MEXICO CITY (CNS) — A congressional committee has voted against proceeding with a presidential proposal to legalize same-sex marriages throughout Mexico, reflecting a reticence among lawmakers to proceed on an issue against which Catholic and evangelical congregations have lobbied.

On Nov. 9, the Constitutional Points Committee in the lower house of Congress rejected the initiative, which would have changed the constitution to allow same-sex marriages in all of the country. Committee members argued it would violate the rights of states to set their own civil registry rules.

The National Front for the Family, the organizer of marches across the country against the president’s proposal, has delivered its own citizens’ initiative to the Senate, which would modify the constitution to limit marriage to heterosexual couples.

Eleven Mexican states currently allow same-sex couples to marry, though the supreme court established jurisprudence in 2015 permitting marriage for all couples, while not changing any state laws. Same-sex couples wanting to marry in many states must obtain an injunction — a routine, but burdensome process.

President Enrique Pena Nieto outlined a proposal in May to allow same-sex marriages in all states, while also including positive portrayals of such couples in educational materials.

The initiative sparked a backlash among conservatives, while Pena Nieto’s own Institutional Revolutionary Party has preferred not to touch the issue — a rare occurrence for the party, which traditionally obeys its president’s instructions and, in past years, portrayed itself as anti-clerical.

Catholic leaders have criticized the president’s proposals on same-sex marriage, but preferred laity lead the opposition. However, the Mexican bishops’ conference and Pope Francis have endorsed the dozens of pro-family protest marches held in September.

Amid the activism, comments on same-sex marriage from the new apostolic nuncio to Mexico appear to suggest the Vatican would prefer a less-confrontational approach.

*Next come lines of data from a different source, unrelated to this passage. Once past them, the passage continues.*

First-principles data

Task: estimate the r2SCAN meta-GGA result for B19 TiPt (under uniaxial strain of +1.5% in the [010] direction).
Answer: unit-cell edge length a 4.584 Å, lattice parameter b 2.805 Å, c lattice constant 4.845 Å, D$_{calc}$ 12.96 g/cc, mean NN distance 2.740 Å and smallest first-neighbour distance of platinum 2.740 Å
Experimentally, TiPt (Pmma) has a = 4.592, b = 2.761, c = 4.838 Å (powder, on the paper's own axes).

Task: estimate the DFT (PBEsol) result for NbSn$_2$ intermetallic in P6$_4$22, no. 181.
Answer: unit-cell edge length a 5.324 Å, c lattice constant 7.393 Å, D$_{calc}$ 9.068 g/cc and mean NN distance 2.902 Å
Measurements on NbSn2 (Fddd) find a density of 8.08 g/cm³.

Q: What does r2SCAN meta-GGA give for Sc$_3$Ga$_2$Al$_3$P$_8$ (scandium gallium aluminum phosphide) in Cmm2, no. 35 (+1.6% isotropic strain within the (001) plane)?
A: The unit-cell edge length a is 8.040 Å, the lattice parameter b is 8.044 Å, the c lattice constant is 11.27 Å, the D$_{calc}$ is 2.748 g/cc, the mean NN distance is 2.422 Å and the smallest first-neighbour distance of aluminum is 2.389 Å.

Q: What does r2SCAN+rVV10 give for AlBNSb in P3m1, no. 156?
A: The unit-cell edge length a is 3.241 Å, the c lattice constant is 19.59 Å, the D$_{calc}$ is 4.853 g/cc and the mean NN distance is 1.986 Å.

Task: estimate the HSE06+D3 result for BNH$_5$F in Cmc2$_1$, no. 36 (remark: doubtful: two programs disagree under rev-vdW-DF2).
Answer: unit-cell edge length a 6.943 Å

Q: What does HSE06 hybrid DFT give for Al$_5$As$_3$Se$_3$ in Pmm2, no. 25 (at 0.5 GPa)?
A: The unit-cell edge length a is 3.937 Å, the lattice parameter b is 11.80 Å, the c lattice constant is 5.648 Å, the D$_{calc}$ is 3.777 g/cc, the mean NN distance is 2.395 Å and the smallest first-neighbour distance of arsenic is 2.436 Å.

Q: What does HSE06 hybrid DFT give for Pb$_2$Cd$_2$SSe$_3$ in Cm, no. 8 (at 4.5 GPa)?
A: The unit-cell edge length a is 13.46 Å, the lattice parameter b is 4.071 Å, the c lattice constant is 7.054 Å, the D$_{calc}$ is 7.929 g/cc, the mean NN distance is 2.806 Å and the smallest first-neighbour distance of sulfur is 2.727 Å.

Task: estimate the HSE06+D3 result for C$_9$H$_3$Cl$_2$NO$_2$S in C2/c, no. 15 (at 1.5 GPa).
Answer: unit-cell edge length a 17.71 Å, lattice parameter b 5.657 Å, c lattice constant 18.56 Å, D$_{calc}$ 1.978 g/cc, mean NN distance 1.316 Å and smallest first-neighbour distance of carbon 1.074 Å
Measurements on C9H3Cl2NO2S (C2/c) find a = 18.03 Å (single crystal, 120 K, single-crystal X-ray diffraction, on the paper's own axes).

Task: estimate the HSE06 hybrid DFT result for Mg2Cd3S5 in I-4m2.
Answer: unit-cell edge length a 4.104 Å, c lattice constant 28.88 Å, D$_{calc}$ 3.729 g/cc and mean NN distance 2.491 Å

Q: What does DFT (PBEsol) give for HfZrO$_4$ (hafnium zirconium oxide) in I4$_1$/a, no. 88 (+1% isotropic strain within the (001) plane)?
A: The unit-cell edge length a is 5.099 Å, the c lattice constant is 10.27 Å, the D$_{calc}$ is 8.305 g/cc, the mean NN distance is 2.069 Å and the strain perpendicular to the (001) plane is -0.394 %.

Q: What does r2SCAN meta-GGA give for 1T-PdSe$_2$ (under uniaxial strain of -1.2% in the [0001] direction)?
A: The unit-cell edge length a is 3.766 Å, the c lattice constant is 4.971 Å, the D$_{calc}$ is 7.189 g/cc, the mean NN distance is 2.528 Å, the smallest first-neighbour distance of selenium is 2.528 Å and the longest Se bond length in the first coordination shell is 2.528 Å.
Experiment gives unstrained PdSe2 (distorted pyrite-type orthorhombic, Pbca) a density of 6.77 g/cm³.

Q: What does r2SCAN+D3(BJ) give for MoS2 in P-6m2?
A: The unit-cell edge length a is 3.169 Å, the c lattice constant is 19.07 Å, the D$_{calc}$ is 4.808 g/cc and the mean NN distance is 2.401 Å.
Experimentally, MoS2 (hexagonal, P63/mmc) has a density of 5060 kg/m³ (298 K).

Task: estimate the r2SCAN meta-GGA result for AuGe$_4$ (gold germanide) in Ccce, no. 68 (-1.2% isotropic strain within the (010) plane).
Answer: unit-cell edge length a 5.884 Å, lattice parameter b 10.87 Å, c lattice constant 5.895 Å, D$_{calc}$ 8.588 g/cc, mean NN distance 2.617 Å and smallest first-neighbour distance of germanium 2.604 Å

Q: What does HSE06+D3 give for Xe in Fm-3m, no. 225?
A: The unit-cell edge length a is 6.599 Å, the D$_{calc}$ is 3.035 g/cc and the mean NN distance is 4.666 Å.
In experiments on Xe (Fm-3m), a = 6.25 Å (solid, 88 K). In experiments on Xe (fcc, Fm-3m), the density is 3.784 g/cm³ (4 K).

Task: estimate the DFT (PBEsol) result for CoPd intermetallic in Pmma, no. 51 (-1.5% isotropic strain within the (001) plane).
Answer: unit-cell edge length a 4.159 Å, lattice parameter b 2.597 Å, c lattice constant 4.619 Å, D$_{calc}$ 11.01 g/cc, mean NN distance 2.548 Å and smallest first-neighbour distance of cobalt 2.522 Å

Task: estimate the r2SCAN meta-GGA result for Ag in Fm-3m (+0.75% biaxial strain in the (111) plane) (remark: doubtful: the k-mesh, or the interpolation on it, may be too coarse).
Answer: unit-cell edge length a 4.116 Å, D$_{calc}$ 10.28 g/cc, mean NN distance 2.897 Å, smallest first-neighbour distance of silver 2.897 Å and strain perpendicular to the (111) plane -0.673 %
When unstrained Ag (Fm-3m) is measured, a = 4.08 Å. When unstrained Ag (cubic close-packed, Fm-3m) is measured, the density is 10.5 g/cm³.

Task: estimate the DFT (PBEsol) result for Co2Pd2Ni3 in R3m.
Answer: unit-cell edge length a 2.566 Å, c lattice constant 43.37 Å, D$_{calc}$ 10.21 g/cc and mean NN distance 2.476 Å

Task: estimate the HSE06 hybrid DFT result for LaBiO4 in C2/c.
Answer: unit-cell edge length a 7.427 Å, lattice parameter b 11.58 Å, c lattice constant 5.310 Å, D$_{calc}$ 7.747 g/cc, mean NN distance 2.100 Å and conventional unit cell angle β 129.3 degrees

Task: estimate the r2SCAN meta-GGA result for Mo4CrMn3 in P4/mmm (remark: doubtful).
Answer: unit-cell edge length a 3.034 Å, c lattice constant 12.26 Å, D$_{calc}$ 8.841 g/cc, mean NN distance 2.628 Å, smallest first-neighbour distance of chromium 2.601 Å and longest Cr bond length in the first coordination shell 2.601 Å

Q: What does DFT (PBEsol) give for CaCo3CuB in P6/mmm ((0001) in-plane biaxial strain of -1.5%)?
A: The unit-cell edge length a is 4.917 Å, the c lattice constant is 6.889 Å, the D$_{calc}$ is 6.704 g/cc, the mean NN distance is 2.224 Å, the smallest first-neighbour distance of calcium is 2.839 Å and the longest Ca bond length in the first coordination shell is 3.444 Å.

Task: estimate the rVV10 result for C$_{10}$H$_{14}$N$_4$NiO$_{10}$ in P-1, no. 2.
Answer: unit-cell edge length a 6.503 Å, lattice parameter b 7.461 Å, c lattice constant 8.399 Å, D$_{calc}$ 1.854 g/cc, mean NN distance 1.159 Å and smallest first-neighbour distance of carbon 1.088 Å
When it is measured, a = 6.289, b = 8.31, c = 8.462 Å (296 K, X-ray diffraction, on the paper's own axes).

Task: estimate the r2SCAN meta-GGA result for ordered CuIn0.25Ga0.25Al0.5S2 in Amm2 (+2% strain applied along the [100] axis).
Answer: unit-cell edge length a 7.689 Å, lattice parameter b 7.532 Å, c lattice constant 10.60 Å, D$_{calc}$ 4.053 g/cc, mean NN distance 2.294 Å and smallest first-neighbour distance of indium 2.470 Å

Q: What does HSE06+D3 give for C$_5$H$_6$N$_2$O$_4$ in P-1, no. 2 (at 6 GPa)?
A: The unit-cell edge length a is 3.262 Å, the lattice parameter b is 9.413 Å, the c lattice constant is 9.573 Å, the D$_{calc}$ is 2.015 g/cc, the mean NN distance is 1.102 Å and the smallest first-neighbour distance of carbon is 1.069 Å.

Task: estimate the r2SCAN meta-GGA result for CrMnSb$_2$O$_8$ in Cmmm, no. 65.
Answer: unit-cell edge length a 6.425 Å, lattice parameter b 6.749 Å, c lattice constant 6.096 Å, D$_{calc}$ 6.011 g/cc, mean NN distance 1.974 Å and smallest first-neighbour distance of antimony 1.973 Å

“Mexicans, rather than confronting each other, making proclamations or marching, have to sit down at the table and talk to each other,” Archbishop Franco Coppola told reporters Nov. 7 at the Basilica of Our Lady of Guadalupe. “It is something that involves the constitution, and when we are speaking of the constitution, the constitution has to become something that all Mexicans, or at least a great majority of Mexicans, can share.”

Some media, such as the Spanish newspaper El Pais, interpreted the remarks as the Vatican “de-authorizing the anti-gay marches.”

National Front for the Family spokesman Rodrigo Ivan Cortes said the coverage was a mischaracterization of the nuncio’s comments and that the march organizers have always been open to dialogue.